A PROPOSAL IS PRESENTED HEREIN TO INITIATE A STUDY OF THE TRANSIENT BEHAVIOR OF A SILICON CHARGE COUPLED DEVICE (CCD) AND ITS RESPONSE TO INCIDENT RADIATION. THE MOTIVATION FOR THIS EFFORT IS BASED ON RECENT ANALYTICAL AND HARDWARE STUDIES WHICH HAVE IDENTIFIED THE POTENIALLY SIGNIFICANT BENEFITS I.E. REDUCED PSUEDONOISE (PN) CODE ACQUISITION TIME, THAT MAY BE ACHIEVED VIA THE APPLICATION OF CHARGE COUPLED DEVICE (CCD) PN MATCHED FILTERS (PNMF).
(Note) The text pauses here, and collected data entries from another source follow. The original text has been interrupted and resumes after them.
{"compound": "LaCu4P2", "space_group": "#166", "system": "neutral V_{P} center, P-rich conditions", "method": "ML-r2SCAN+rVV10", "defect formation energy [eV]": 2.84}
{"compound": "KCr(TeO4)2", "space_group": "#147", "system": "neutral V_{O} center, O-rich conditions", "method": "ML-r2SCAN+U", "defect formation energy [eV]": 1.56}
{"compound": "NaBaAlTeO6", "space_group": "F-43m", "system": "neutral O vacancy, O-rich", "method": "ML-r2SCAN", "defect formation energy [eV]": 2.84}
{"compound": "MgZnS2", "space_group": "#115", "system": "neutral V_{S} center, S-rich conditions", "method": "ML-r2SCANh", "defect formation energy [eV]": 4.39}
{"compound": "Zn4TeSe3", "space_group": "Pmm2", "system": "neutral Se vacancy, Se-rich", "method": "ML-r2SCAN+rVV10", "defect formation energy [eV]": 3.74}
{"compound": "IrWO4", "space_group": "#9", "system": "neutral V_{O} center, O-rich conditions", "method": "ML-r2SCAN", "defect formation energy [eV]": 4.30}
{"compound": "CeSi3N5", "space_group": "#19", "system": "neutral V_{N} center, N-rich conditions", "method": "ML-r2SCAN", "defect formation energy [eV]": 4.14}
{"compound": "MgSc2Se4", "space_group": "#178", "system": "neutral V_{Mg} center, Mg-rich conditions", "method": "ML-r2SCAN+rVV10", "defect formation energy [eV]": 4.61}
{"compound": "Al6Se7", "space_group": "#11", "system": "neutral V_{Al} center, Al-rich conditions", "method": "ML-r2SCAN+rVV10", "defect formation energy [eV]": -0.46}
{"compound": "V5P2N", "space_group": "#55", "system": "neutral v_{P} center, P-rich conditions", "method": "ML-r2SCAN", "defect formation energy [eV]": 3.01}
{"compound": "V9Sb7O32", "space_group": "#2", "system": "neutral v_{Sb} center, Sb-rich conditions", "method": "ML-r2SCAN", "defect formation energy [eV]": 2.53}
{"compound": "Y3TaO7", "space_group": "Cmcm", "system": "neutral O vacancy, O-rich", "method": "ML-r2SCAN", "defect formation energy [eV]": 6.37}
{"compound": "CdZnSb4", "space_group": "#19", "system": "neutral V_{Sb} center, Sb-rich conditions", "method": "ML-r2SCAN", "defect formation energy [eV]": 1.70}
{"compound": "Nb8Rh23Bi", "space_group": "#123", "system": "neutral V_{Rh} center, Rh-rich conditions", "method": "ML-r2SCAN", "defect formation energy [eV]": 1.92}
{"compound": "Li6ReO6", "space_group": "P-4m2", "system": "neutral Re vacancy, Re-rich", "method": "ML-r2SCAN", "defect formation energy [eV]": 4.11}
{"compound": "CaAl4O7", "space_group": "#2", "system": "neutral V_{Al} center, Al-rich conditions", "method": "ML-r2SCAN", "defect formation energy [eV]": 12.17}
{"compound": "CaPdIn", "space_group": "#189", "system": "neutral V_{Ca} center, Ca-rich conditions", "method": "ML-r2SCAN", "defect formation energy [eV]": 2.67}
{"compound": "Ti9P2N4", "space_group": "#165", "system": "neutral V_{N} center, N-rich conditions", "method": "ML-r2SCAN", "defect formation energy [eV]": 3.92}
{"compound": "Ti5C4N", "space_group": "#166", "system": "neutral V_{N} center, N-rich conditions", "method": "ML-r2SCAN", "defect formation energy [eV]": 2.79}
{"compound": "Ca2YCu2", "space_group": "P4/mbm", "system": "neutral Ca vacancy, Ca-rich", "method": "ML-r2SCAN", "defect formation energy [eV]": 1.66}
{"compound": "Eu2YWO6", "space_group": "#38", "system": "neutral V_{O} center, O-rich conditions", "method": "ML-r2SCAN+U", "defect formation energy [eV]": 5.86}
{"compound": "Rb2CuP", "space_group": "Pnma", "system": "neutral Cu vacancy, Cu-rich", "method": "ML-r2SCAN+rVV10", "defect formation energy [eV]": 0.96}
{"compound": "CaTh4(AsO4)6", "space_group": "#119", "system": "neutral V_{As} center, As-rich conditions", "method": "ML-r2SCAN", "defect formation energy [eV]": 8.77}
{"compound": "stannite Cu2NiGeSe4", "system": "neutral V_{Se} center, Se-rich conditions", "method": "ML-r2SCAN", "defect formation energy [eV]": 2.00}
{"compound": "Pd2PtSe4", "space_group": "Imma", "system": "neutral Pt vacancy, Pt-rich", "method": "ML-r2SCAN+rVV10", "defect formation energy [eV]": 2.34}
{"compound": "Ba3CaPb2O9", "space_group": "#15", "system": "neutral V_{O} center, O-rich conditions", "method": "ML-r2SCAN", "defect formation energy [eV]": 0.28}
{"compound": "Nb2VN3", "space_group": "#194", "system": "neutral v_{N} center, N-rich conditions", "method": "ML-r2SCAN+D4", "defect formation energy [eV]": 2.57}
{"compound": "GeBPPb4O10", "space_group": "#14", "system": "neutral V_{O} center, O-rich conditions", "method": "ML-r2SCAN", "defect formation energy [eV]": 3.42}
{"compound": "Li15As5Se9S6", "space_group": "#12", "system": "neutral V_{Se} center, Se-rich conditions", "method": "ML-r2SCAN", "defect formation energy [eV]": 1.09}
{"compound": "YMnRh", "space_group": "#189", "system": "neutral V_{Y} center, Y-rich conditions", "method": "ML-r2SCAN", "defect formation energy [eV]": 3.27}
{"compound": "K3Ca2NpSe6", "space_group": "#12", "system": "neutral V_{K} center, K-rich conditions", "method": "ML-r2SCAN+rVV10", "defect formation energy [eV]": 3.65}
{"compound": "Ca2ZnAsP", "space_group": "#11", "system": "neutral V_{P} center, P-rich conditions", "method": "ML-r2SCAN+rVV10", "defect formation energy [eV]": 3.32}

WHILE INCREASING DATA IS BEING PRESENTED TO SUGGEST CCD/PNMF VIABILITY FOR GROUND-BASED APPLICATIONS, THERE IS CONCERN ASTO THE CCD VIABILITY FOR ON-BOARD SPACECRAFT APPLICATIONS WITH RESPECT TO RADIATION SENSITIVITY. THE PROPOSED TECHNIQUE WILL SOLVE THE GOVERNING DRIFT AND DIFFUSION EQUATIONS COUPLED TO POISSON'S EQUATION BY AN EFFICIENT NUMERICAL PROCEDURE. AN INNOVATIVE ASPECT OF THIS EFFORT WOULD BE THE USE OF A WIDE-BAND HETEROJUNCTION FORMULATION FOR THE SI/SIO2 INTERFACE. THE PRESENT PROPOSAL FOCUSES UPON DEMONSTRATING THE FEASIBILITY OF THE APPROACH BY CONDIDERING A THREE-PHASE COPLANAR LAYERED BURIED CHANNEL CHARGE COUPLED DEVICE. SOLUTIONS WILL BE OBTAINED FOR THE STEADY STATE STATIC AND TRANSIENT TRANSFER MODES OF OPERATION. IN ADDITION, AN INCIDENT IONIZING RADIATION TRACK SIMULATION WILL BE CONDUCTED AND AN "EARLY TIME" SOLUTION WILL BE OBTAINED. THE METHOD DEVELOPED UNDER THIS PHASE WILL ALSO BE APPLICABLE TO SURFACE CHANNEL CHARGED COUPLED DEVICES.